Wednesday, 23 January 2013

Daube Provencal, snow food at its best

Check out the fancy pasta!
If there was ever a time to use food as a hot water bottle, it is NOW people! We need to be warmed from the inside out and this recipe for beef daube provencal really hits the spot. There are many different versions of this very classic French dish but this is mine and it works nicely. Perfect for entertaining as the hard work (not even mildly strenuous actually) is done the night before.

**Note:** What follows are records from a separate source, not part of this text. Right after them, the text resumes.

{"compound": "PdNi3B2", "space_group": "Fmm2, #42", "system": "uniaxial strain ε = +2% along [100]", "method": "PBEsol", "mean density of states in a window of roughly ±0.2 eV centred on EF [states/eV per atom]": 0.554, "ΔE vs. the undeformed cell [meV atom⁻¹]": 2.715, "stress along the uniaxial loading direction (positive for tension) [GPa]": 4.899}
{"compound": "B19 VPt", "space_group": "Pmma, #51", "system": "uniaxial strain ε = +1.2% along [100]", "method": "PBEsol", "remark": "doubtful: the average over energy may be far from the value at the Fermi level itself, and can even change the other way", "mean density of states in a window of roughly ±0.2 eV centred on EF [states/eV per atom]": 0.987}
{"compound": "ZrAuCuIn", "space_group": "F-43m", "method": "PBEsol", "mean density of states in a window of roughly ±0.2 eV centred on EF [states/eV per atom]": 0.369}
{"compound": "Mg5Pd4Ni", "space_group": "P4/mmm, #123", "method": "LDA", "remark": "doubtful", "mean density of states in a window of roughly ±0.2 eV centred on EF [states/eV per atom]": 0.340}
{"compound": "Co2Pt5Ni3", "space_group": "C2/m, #12", "system": "-0.8% biaxial strain parallel to (001)", "method": "r²SCAN-L", "mean density of states in a window of roughly ±0.2 eV centred on EF [states/eV per atom]": 1.058, "DOS spin polarization near EF [%]": -58.51, "largest single-site spin moment (m_max) [Bohr magnetons]": 1.948}
{"compound": "ordered Sc3Al0.5Ga0.5O", "space_group": "Fmmm, #69", "system": "uniaxial strain ε = -1% along [010]", "method": "HSE06", "mean density of states in a window of roughly ±0.2 eV centred on EF [states/eV per atom]": 0.406, "ΔE vs. the undeformed cell [meV atom⁻¹]": 1.031, "stress along the uniaxial loading direction (positive for tension) [GPa]": -2.021}
{"compound": "Ge2MoTe4", "space_group": "C2/m, #12", "method": "LDA", "remark": "doubtful: it relaxed to a cell whose proportions differ from the given one's by over 8%", "mean density of states in a window of roughly ±0.2 eV centred on EF [states/eV per atom]": 0.534}
{"compound": "BiFeO3", "space_group": "R3c", "experimental value": "ordered moment = 3.9 μB (for Fe, give or take 0.2, including the spin that spreads onto neighbouring oxygen, at 5 K, by inelastic neutron scattering, on a single crystal)", "method": "PBEsol+SOC", "remark": "not the ground state", "mean density of states in a window of roughly ±0.2 eV centred on EF [states/eV per atom]": 0.632, "largest single-site spin moment (m_max) [Bohr magnetons]": 2.782, "largest orbital moment magnitude on any atom [Bohr magnetons]": 0.056}
{"compound": "ZrNiGe", "space_group": "P4/nmm", "system": "at 10 GPa", "method": "optPBE-vdW", "mean density of states in a window of roughly ±0.2 eV centred on EF [states/eV per atom]": 0.486}
{"compound": "Ag7Cu", "space_group": "P4/mmm, #123", "method": "r2SCAN", "mean density of states in a window of roughly ±0.2 eV centred on EF [states/eV per atom]": 0.265}
{"compound": "PtAuO2", "space_group": "P2/m, #10", "method": "r2SCAN", "mean density of states in a window of roughly ±0.2 eV centred on EF [states/eV per atom]": 0.348}
{"compound": "orthorhombic RhGe", "system": "+0.75% shear, axes [010] and [001]", "method": "PBEsol", "mean density of states in a window of roughly ±0.2 eV centred on EF [states/eV per atom]": 0.451, "ΔE vs. the undeformed cell [meV atom⁻¹]": 0.214, "shearing stress [GPa]": 0.618}
{"compound": "RuRh2CoAl4", "space_group": "R-3m", "method": "LDA", "mean density of states in a window of roughly ±0.2 eV centred on EF [states/eV per atom]": 0.196}
{"compound": "Cu3BiS4", "space_group": "P-43m, #215", "method": "r²SCAN-L", "mean density of states in a window of roughly ±0.2 eV centred on EF [states/eV per atom]": 0.697}
{"compound": "Ir6Ge2Si", "space_group": "P-62m", "system": "on the lattice of Ni6Ge2Si", "method": "AM05", "mean density of states in a window of roughly ±0.2 eV centred on EF [states/eV per atom]": 0.943}
{"compound": "Ti2NbN3", "space_group": "Immm, #71", "method": "r2SCAN", "mean density of states in a window of roughly ±0.2 eV centred on EF [states/eV per atom]": 0.419}
{"compound": "ordered HgMnS0.5Te1.5", "space_group": "Pmmm, #47", "method": "optB88-vdW", "mean density of states in a window of roughly ±0.2 eV centred on EF [states/eV per atom]": 0.409, "DOS spin polarization near EF [%]": 26.76, "largest single-site spin moment (m_max) [Bohr magnetons]": 4.297}
{"compound": "Ir2AlGa", "space_group": "Fm-3m", "method": "PBEsol", "remark": "doubtful: the average over energy may be far from the value at the Fermi level itself, and can even change the other way", "mean density of states in a window of roughly ±0.2 eV centred on EF [states/eV per atom]": 0.428, "average electron speed at the Fermi level [10⁵ m/s]": 3.642}
{"compound": "Pb7Bi2", "space_group": "P-31m, #162", "method": "PBEsol", "remark": "doubtful: the k-mesh, or the interpolation on it, may be too coarse", "mean density of states in a window of roughly ±0.2 eV centred on EF [states/eV per atom]": 0.605}
{"compound": "CoPd5", "space_group": "Cmmm, #65", "system": "at p = 7.5 GPa", "method": "LDA (VWN)", "mean density of states in a window of roughly ±0.2 eV centred on EF [states/eV per atom]": 1.465, "DOS spin polarization near EF [%]": -50.90, "largest single-site spin moment (m_max) [Bohr magnetons]": 2.101}
{"compound": "ZrRhAgSn", "space_group": "F-43m, #216", "method": "BLYP", "mean density of states in a window of roughly ±0.2 eV centred on EF [states/eV per atom]": 0.382, "average electron speed at the Fermi level [10⁵ m/s]": 2.877}
{"compound": "Cr2Ru", "space_group": "Fd-3m, #227", "method": "PBEsol", "mean density of states in a window of roughly ±0.2 eV centred on EF [states/eV per atom]": 0.766}
{"compound": "Li3NiH6", "space_group": "C2/m, #12", "system": "lattice parameters set to Li3RhH6 values", "method": "vdW-DF2", "mean density of states in a window of roughly ±0.2 eV centred on EF [states/eV per atom]": 0.270}
{"compound": "MnNiAl2", "space_group": "P4/mmm, #123", "method": "LDA", "mean density of states in a window of roughly ±0.2 eV centred on EF [states/eV per atom]": 0.503, "average electron speed at the Fermi level [10⁵ m/s]": 3.982, "DOS spin polarization near EF [%]": -22.42, "largest single-site spin moment (m_max) [Bohr magnetons]": 2.209}
{"compound": "MnFe", "space_group": "P-6m2, #187", "system": "ordered P-6m2 structure with 64% unlike-atom pairs", "method": "HSE06", "mean density of states in a window of roughly ±0.2 eV centred on EF [states/eV per atom]": 0.345, "DOS spin polarization near EF [%]": -33.87, "largest single-site spin moment (m_max) [Bohr magnetons]": 3.902}
{"compound": "TaW6Co", "space_group": "P4/mmm, #123", "method": "PBEsol", "mean density of states in a window of roughly ±0.2 eV centred on EF [states/eV per atom]": 0.698, "DOS spin polarization near EF [%]": -17.46, "arithmetic mean of the Voigt and Reuss shear moduli [GPa]": 115.3, "E_VRH [GPa]": 305.5, "second-order elastic constant C11 [GPa]": 455.7, "second-order elastic constant C12 [GPa]": 193.9}
{"compound": "CsRbNbCl4Br2", "space_group": "I-4m2", "system": "-3% uniaxial strain along [001]", "method": "LDA", "mean density of states in a window of roughly ±0.2 eV centred on EF [states/eV per atom]": 1.151}
{"compound": "TaSi3CGe3", "space_group": "P3m1, #156", "method": "HSE06", "mean density of states in a window of roughly ±0.2 eV centred on EF [states/eV per atom]": 0.212}
{"compound": "Gd4BiSbC4", "space_group": "P4/mmm, #123", "method": "BEEF-vdW", "mean density of states in a window of roughly ±0.2 eV centred on EF [states/eV per atom]": 0.351, "DOS spin polarization near EF [%]": -8.72, "largest single-site spin moment (m_max) [Bohr magnetons]": 6.740}
{"compound": "TaPtNi2Al4", "space_group": "R3m", "method": "r2SCAN", "mean density of states in a window of roughly ±0.2 eV centred on EF [states/eV per atom]": 0.286}
{"compound": "CaCuFeGe2", "space_group": "I-4m2, #119", "system": "+2.4% biaxial strain parallel to (001)", "method": "HSE06", "remark": "not the ground state", "mean density of states in a window of roughly ±0.2 eV centred on EF [states/eV per atom]": 0.194, "DOS spin polarization near EF [%]": 24.65, "largest single-site spin moment (m_max) [Bohr magnetons]": 3.045}
{"compound": "Ba2PtNiO6", "space_group": "Fm-3m, #225", "method": "AM05", "mean density of states in a window of roughly ±0.2 eV centred on EF [states/eV per atom]": 0.791, "DOS spin polarization near EF [%]": -72.49, "largest single-site spin moment (m_max) [Bohr magnetons]": 1.585}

Feeds 4. Take a kilo of beef braising steak, and if not done already, cut into smallish chunks. Put in a big bowl. Add to the bowl the following ingredients in no particular order: a bouquet garni of parsley, bay and thyme, two onions, finely chopped,  three cloves chopped garlic, one hot crushed dried chili, two celery stalks finely chopped, a couple pared slices of orange zest, half a bottle of red wine, a decent glug of brandy, salt and pepper, one large finely chopped carrot and mix well. Stick in the fridge overnight. When you are ready to cook pre-heat the oven to 160c. Carefully remove the beef from its marinade and pat dry on kitchen roll. Take a big casserole and brown the meat well in some olive oil. Remove and put to the side. In the same pan fry a decent handful of diced smoked bacon or pancetta and when crispy and coloured, scoop out all the veg from the marinade bowl, add to the pan and cook for 10 minutes until softened. Add the meat back, along with the rest of the marinade and a tin of chopped tomatoes. Mix well, bring to the boil and place covered, in the oven. Cook for at least three hours but keep checking that it hasn't dried out, add more wine or some water if it does. When finished the beef should have really broken up, not in chunks anymore, more an appetising meaty mush, that tastes mush nicer than anything called mush. When you dish up, remove the herbs and orange zest. It's great with mash but I think it works best with some nice fat fettuccine, or even better, exciting fancy multi-coloured pasta I got for Christmas from my Auntie!

The French might be furious that I eat this with pasta but who cares, it tastes divine. The orange is subtle but sets it apart from a normal ragu. You can jazz it up with a gremolata of chopped parsley, raw garlic and a little lemon zest, but you might not notice the lovely soft flavours so much. Either way it will warm your bones.